October 30, 2023  •  Leave a Comment

Wow, the weather in Colorado went from wearing crop pants in 80-degree temperatures to sporting the arctic coat and playing in snow in the matter of ten days! I love it!

American_coot_2American_coot_2Four American coots (Fulica americana) create reflections in the water as they stand on the edge of the ice on a cloudy day at Farmington Bay Waterfowl Management Area near Salt Lake City, Utah.

All this snow and ice now has me itching to photograph those critters on snowy landscapes. I recently added my winter wildlife Post-it to my wall of ideas of what to photograph in the coming months: bighorn sheep, bald eagles, ducks, scrub jays, white-tailed ptarmigan, American dippers, Stellar's jays and snowshoe hares. Looks like another great winter season coming. 

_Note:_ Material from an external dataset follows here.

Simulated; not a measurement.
{"formula": "RbNbOBr4", "space_group": "C2", "property": "lattice thermal conductivity", "of": {"temperature_K": 300}, "method": {"name": "the phonons' Boltzmann equation with three-phonon, four-phonon and isotope scattering, and wave-like tunnelling between branches, on forces from r²SCAN+rVV10", "program": "The DFT code, phono3py 4.13 and FourPhonon 1.3, with our own scripts for the force constants", "known_error": "In our test of r²SCAN+rVV10 near 300 K on 14 crystals of layers or chains, and none of molecules, it was typically a factor of 1.4 from the measured value, and mostly too high."}, "notes": ["The crystal is taken as perfectly ordered, and any mixing of its elements on one kind of site, as in a solid solution, would usually lower the conductivity, and greatly if their masses differ widely.", "The conductivity is a mean over directions, for the perfect lattice as it is at 0 K, whether or not that survives to this temperature.", "The force constants were fitted to the forces in 206 randomly displaced supercells, with Born charges found by perturbation theory with r²SCAN.", "Across weak bonds the value is the least sure: in three layered crystals, other random supercells moved it by 11 to 24%, and the ratio of the best direction to the worst by up to 37%.", "The strongest bonds set the cubic forces' share, which says little of a loosely held atom.", "The carriers' medians are weighted by the heat that each mode carries, and that of the free path needn't be the product of the other two. These medians follow whichever modes still carry the heat, so more scattering can raise them.", "The carriers' speed along a direction is only its part that way, and the figures that name no direction are of the mean.", "Branches are counted from the lowest at each wavevector.", "The phonons' mesh has 1,710 wavevectors, and a listed mode's share of the heat is that of all its equivalent wavevectors together. The modes nearest Γ also stand for the longer waves that the mesh misses, so their shares, and those of the lowest frequencies, depend on the mesh. The four-phonon rates are sampled at random, so the lifetime and share of a mode that is scattered mostly that way can be far off.", "Tunnelling between branches is in the conductivity, and is left out of the shares of the heat and of the medians.", "An element's sites are numbered in the order in which the structure lists them.", "Wavevectors q are in the reciprocal axes of the conventional cell.", "The remaining notes are on the crystal's structure and ground state.", "The gap of a halide in r²SCAN+rVV10 is typically 25 to 35% too narrow, by our tests."], "structure": {"cell": {"a": 13.089, "b": 4.034, "c": 7.834, "beta": 108.17}, "sites": [["Rb", "2a", 0, 0, 0], ["Nb", "2b", 0, 0.568, 0.5], ["O", "2b", 0, 0.0032, 0.5], ["Br", "4c", 0.142, 0.4947, 0.343], ["Br", "4c", 0.148, 0.4964, 0.8026]], "relaxed_in": "r²SCAN+rVV10", "starting_structure": "a calculated one, made by putting other elements into a structure from the Materials Project or the Crystallography Open Database and relaxing it with the learned potential PET-OMat"}, "values": {"conductivity_W_per_m_K": 1.2, "conductivity_by_axis_W_per_m_K": {"a": 0.5, "b": 2.2, "c": 0.9}, "principal_conductivities_W_per_m_K": [0.44, 0.9, 2.2], "isotopically_pure_conductivity_W_per_m_K": 1.2, "conductivity_in_100_nm_grains_W_per_m_K": 1.0, "conductivity_by_axis_within_one_100_nm_grain_W_per_m_K": {"a": 0.41, "b": 1.9, "c": 0.79}, "frequency_below_which_heat_is_carried_in_100_nm_grains_cm-1": {"50%": 62, "90%": 802}, "percent_of_heat_by_the_lowest_three_branches_in_100_nm_grains": 44, "lattice_thermal_diffusivity_mm2_per_s": 0.85, "isochoric_heat_capacity_MJ_per_m3_K": 1.37, "heat_carriers": {"median_free_path_nm": 5.9, "median_speed_km_per_s": 1.8, "median_lifetime_ps": 2.7, "percent_of_heat_capacity_that_carries_half_the_heat": 3.0}, "heat_carriers_along_the_best_direction": {"median_speed_km_per_s": 2.0, "median_lifetime_ps": 2.2, "percent_of_heat_capacity_that_carries_half_the_heat": 1.6}, "heat_carriers_along_the_worst_direction": {"median_speed_km_per_s": 1.0, "median_lifetime_ps": 8.3, "percent_of_heat_capacity_that_carries_half_the_heat": 0.47}, "frequency_below_which_heat_is_carried_cm-1": {"50%": 53, "90%": 799}, "percent_of_heat_by_frequency_cm-1": {"0 to 100": 65, "100 to 200": 6, "200 to 300": 10, "300 to 400": 1, "400 to 500": 0, "500 to 600": 0, "600 to 700": 0, "700 to 800": 8, "800 to 900": 9}, "percent_of_heat_by_branch": {"1": 12, "2": 16, "3": 21, "4": 5, "5": 5, "6": 2, "7 to 21": 40}, "modes_that_carry_the_most_heat": [{"branch": 3, "at": "q = (0, 1/19, 0)", "equivalent_wavevectors": 2, "frequency_cm-1": 17, "speed_km_per_s": 3.8, "lifetime_ps": 42, "percent_of_heat": 2.3}, {"branch": 3, "at": "q = (1/5, 1/19, 0)", "equivalent_wavevectors": 4, "frequency_cm-1": 19, "speed_km_per_s": 3.0, "lifetime_ps": 24, "percent_of_heat": 1.7}, {"branch": 3, "at": "q = (0, 0, 1/9)", "equivalent_wavevectors": 2, "frequency_cm-1": 14, "speed_km_per_s": 2.8, "lifetime_ps": 42, "percent_of_heat": 1.4}, {"branch": 3, "at": "q = (1/5, 0, 0)", "equivalent_wavevectors": 2, "frequency_cm-1": 11, "speed_km_per_s": 2.0, "lifetime_ps": 60, "percent_of_heat": 1.1}, {"branch": 2, "at": "q = (0, 1/19, 1/9)", "equivalent_wavevectors": 4, "frequency_cm-1": 12, "speed_km_per_s": 1.8, "lifetime_ps": 35, "percent_of_heat": 0.8}, {"branch": 3, "at": "q = (1/5, 2/19, 0)", "equivalent_wavevectors": 4, "frequency_cm-1": 33, "speed_km_per_s": 3.5, "lifetime_ps": 11, "percent_of_heat": 0.8}, {"branch": 1, "at": "q = (1/5, 1/19, 0)", "equivalent_wavevectors": 4, "frequency_cm-1": 10, "speed_km_per_s": 1.6, "lifetime_ps": 38, "percent_of_heat": 0.7}, {"branch": 3, "at": "q = (0, 1/19, 1/9)", "equivalent_wavevectors": 4, "frequency_cm-1": 21, "speed_km_per_s": 3.3, "lifetime_ps": 9.7, "percent_of_heat": 0.7}], "heat_capacity_weighted_anharmonic_linewidth_percent_of_frequency": 3.5, "cubic_forces_at_classical_thermal_displacements_percent_of_harmonic": 20, "four_phonon_percent_of_heat_carrying_phonons_scattering": 19, "tunnelling_percent_of_conductivity": 8}, "ground_state": {"method": "r²SCAN+rVV10", "program": "dft", "energy_above_hull_meV_per_atom": 2, "magnetic_order": "none"}, "notes_on_the_results": {"notes": ["The direction of the lowest principal value lies 2° from the normal to b and c.", "The conductivity would be 28% higher without four-phonon scattering, and 2% lower in the relaxation-time approximation.", "Our own correction for the longest sound waves, which phono3py's mesh samples poorly, gives 6% of the conductivity.", "The grains' walls are taken to scatter every phonon. The conductivity in grains includes 0.09 W/(m K) of tunnelling, which was calculated again with the walls' scattering added to the modes' widths. The values by axis within one grain include tunnelling.", "Tunnelling isn't calculated again for the mean values without four-phonon scattering and with one isotope of each element, but is held at 0.09 W/(m K).", "By the fitted force constants, the lowest optical mode at Γ is 50 cm⁻¹, with 58% of its kinetic energy on Rb, 23% on Br (12% on Br1 and 11% on Br2) and 15% on Nb; and the lowest mode of the waves that double the cell, at q = (1, 0, 1/2), is 20 cm⁻¹, with 55% of its kinetic energy on Br (31% on Br1 and 25% on Br2) and 45% on Rb. Under 40 cm⁻¹ the fit can be off by tens of cm⁻¹, and can hide a weak instability. A mode can be low because its atoms are heavy, so these shares needn't show which atom is held most loosely.", "A separate calculation of its harmonic spectrum, by frozen waves, found no imaginary mode at its own wavevectors."]}, "run_times": {"this_property": ["Drawing of randomly displaced supercells: 1 s on 4 vCPUs (Intel Xeon).", "r²SCAN+rVV10 single point, 200 runs: from 8 s (21 atoms, 2×2×2 k-mesh) to 31 s (35 atoms, 4 k-points) on 4 vCPUs, summing to 62 min.", "r²SCAN+rVV10 single point, 10 runs (35 atoms): from 11 s (6 k-points) to 20 s (2×2×2 k-mesh) on 16 vCPUs (Intel Xeon), summing to 2.7 min.", "r²SCAN DFPT permittivity and Born charges with their ground state (7 atoms, 80 k-points, further k-points of its own for the field's response): 16 s on 16 vCPUs (Intel Xeon).", "phono3py and FourPhonon, phonon Boltzmann transport with three-phonon scattering and randomly sampled four-phonon processes, after a fit of force constants to given forces (7 atoms, 1,710 three-phonon q-points): 6.4 min on 16 vCPUs (AMD EPYC).", "Together these used 6.6 vCPU-hours."]}}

0.70. A change of insulator was 0.69 eV off for electrons, against 0.64, and 0.87 for holes, against 0.92. Without silica, both were about twice as far off as predicting no change. Against internal photoemission, the conduction edges of insulators other than silica lay 0.5 eV too low on silicon, on average, and 0.5 eV too high on germanium. Barriers for holes were 0.7 eV too high on average, and Al₂O₃'s and HfO₂'s on silicon 0.9 to 2.3 eV too high. Nine of the alloy channels weren't compared, SiGe among them. The channel's gap, which the barrier for electrons subtracts, is unchecked, as are the density, the permittivity and the bonds.", "properties": {}}, "caveats": ["The potential feels no long-range field, and it sets where the ions near the interface end up, and so the interface's dipole. Melting eight pairs again in r²SCAN moved their mean barriers by up to 0.7 eV, and the standard errors leave that out.", "A stack has a gap if r²SCAN gives it over 0.3 eV at its one k-point. The others are averaged in, and the mean is unsound if they are the majority.", "By our own rule, a cell is partly crystallised if its cations' strongest Bragg peak is over half a perfect crystal's. Glassy ones have 0.15 to 0.4 of it, and some lie between.", "The hybrid's gaps of these glasses can miss those of real films by about 2 eV either way. Silica's is 9.9 eV against a measured 8.9 (Afanas'ev and Stesmans, 2000)."], "this_stack": {"electron_barrier_ev": 2.407, "hole_barrier_ev": 3.259, "r2scan_gap_at_one_k_point_ev": 1.2}, "mean_of_all_stacks": {"electron_barrier_ev": 2.303, "hole_barrier_ev": 3.362, "percent_with_a_gap": 100.0}, "partly_crystallised": false, "strongest_bragg_peak_of_the_cations": 0.2, "mean_atom_of_the_channel_faces": {"bonds_to_insulator_anions": 2.125, "bonds_to_insulator_cations": 0.125, "bonds_along_the_face": 0.0, "share_with_under_four_bonds": 0.0}, "largest_force_left_ev_angstrom": 0.116, "quench_ps": 13.8, "structure_from_learned_potential": {"lattice_angstrom": [[11.782, 0.0, 0.0], [0.0, 11.782, 0.0], [0.0, 0.0, 34.099]], "sites_fractional": [["Ga", 0.985, 0.9849, 0.4285], ["In", 0.2232, 0.2093, 0.4419], ["Ga", 0.0349, 0.4954, 0.4323], ["In", 0.2132, 0.7168, 0.4321], ["Ga", 0.4924, 0.9872, 0.4126], ["In", 0.7184, 0.2251, 0.4281], ["Ga", 0.4837, 0.5104, 0.4357], ["In", 0.79, 0.7705, 0.4384], ["As", 0.1229, 0.3536, 0.3892], ["As", 0.374, 0.1339, 0.3853], ["As", 0.1098, 0.8673, 0.387], ["As", 0.3792, 0.6303, 0.3895], ["As", 0.601, 0.3789, 0.3921], ["As", 0.8803, 0.1271, 0.3881], ["As", 0.6287, 0.8544, 0.3871], ["As", 0.8938, 0.6183, 0.3937], ["Ga", 0.9977, 0.2498, 0.345], ["In", 0.2454, 0.9958, 0.3453], ["Ga", 0.9951, 0.7454, 0.3454], ["In", 0.2504, 0.4948, 0.3472], ["Ga", 0.4974, 0.2532, 0.3448], ["In", 0.7484, 0.9966, 0.3453], ["Ga", 0.499, 0.746, 0.3452], ["In", 0.7498, 0.5002, 0.349], ["As", 0.1151, 0.125, 0.3023], ["As", 0.385, 0.375, 0.3023], ["As", 0.1151, 0.625, 0.3023], ["As", 0.385, 0.875, 0.3023], ["As", 0.6151, 0.125, 0.3023], ["As", 0.885, 0.375, 0.3023], ["As", 0.6151, 0.625, 0.3023], ["As", 0.885, 0.875, 0.3023], ["Ga", 0.0, 0.0, 0.2591], ["In", 0.25, 0.25, 0.2591], ["Ga", 0.0, 0.5, 0.2591], ["In", 0.25, 0.75, 0.2591], ["Ga", 0.5, 0.0, 0.2591], ["In", 0.75, 0.25, 0.2591], ["Ga", 0.5, 0.5, 0.2591], ["In", 0.75, 0.75, 0.2591], ["As", 0.1151, 0.375, 0.2159], ["As", 0.385, 0.125, 0.2159], ["As", 0.1151, 0.875, 0.2159], ["As", 0.385, 0.625, 0.2159], ["As", 0.6151, 0.375, 0.2159], ["As", 0.885, 0.125, 0.2159], ["As", 0.6151, 0.875, 0.2159], ["As", 0.885, 0.625, 0.2159], ["Ga", 0.0, 0.25, 0.1728], ["In", 0.25, 0.0, 0.1728], ["Ga", 0.0, 0.75, 0.1728], ["In", 0.25, 0.5, 0.1728], ["Ga", 0.5, 0.25, 0.1728], ["In", 0.75, 0.0, 0.1728], ["Ga", 0.5, 0.75, 0.1728], ["In", 0.75, 0.5, 0.1728], ["As", 0.1151, 0.125, 0.1296], ["As", 0.385, 0.375, 0.1296], ["As", 0.1151, 0.625, 0.1296], ["As", 0.385, 0.875, 0.1296], ["As", 0.6151, 0.125, 0.1296], ["As", 0.885, 0.375, 0.1296], ["As", 0.6151, 0.625, 0.1296], ["As", 0.885, 0.875, 0.1296], ["Ga",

So, now that the cold weather has arrived, how do you prep your gear, your clothing and your vehicle for snowy outings? Here is the first in a three-part series about gear and preparation tips for winter photography so you are ready to go BEFORE the weather really sticks around. This post discusses prep for the car.

First, check those tires. In Colorado, there is a state law — the Passenger Vehicle Traction Law — that can be implemented by Colorado Department of Transportation (CDOT; and I have seen Rocky Mountain National Park implement it too) any time there is snow and ice on the roads. The law requires all drivers of passenger vehicles to have an AWD or 4WD vehicle and 3/16" tread depth. (For more information about the law, visit CDOT.) That is about the depth of the edge to Abe Lincoln's head on a penny. (For more information about how to use the penny test, visit Bridgestone's website. Just remember that they use the 2/32" U.S. recommended tread, which is less than 3/16" required in Colorado.) 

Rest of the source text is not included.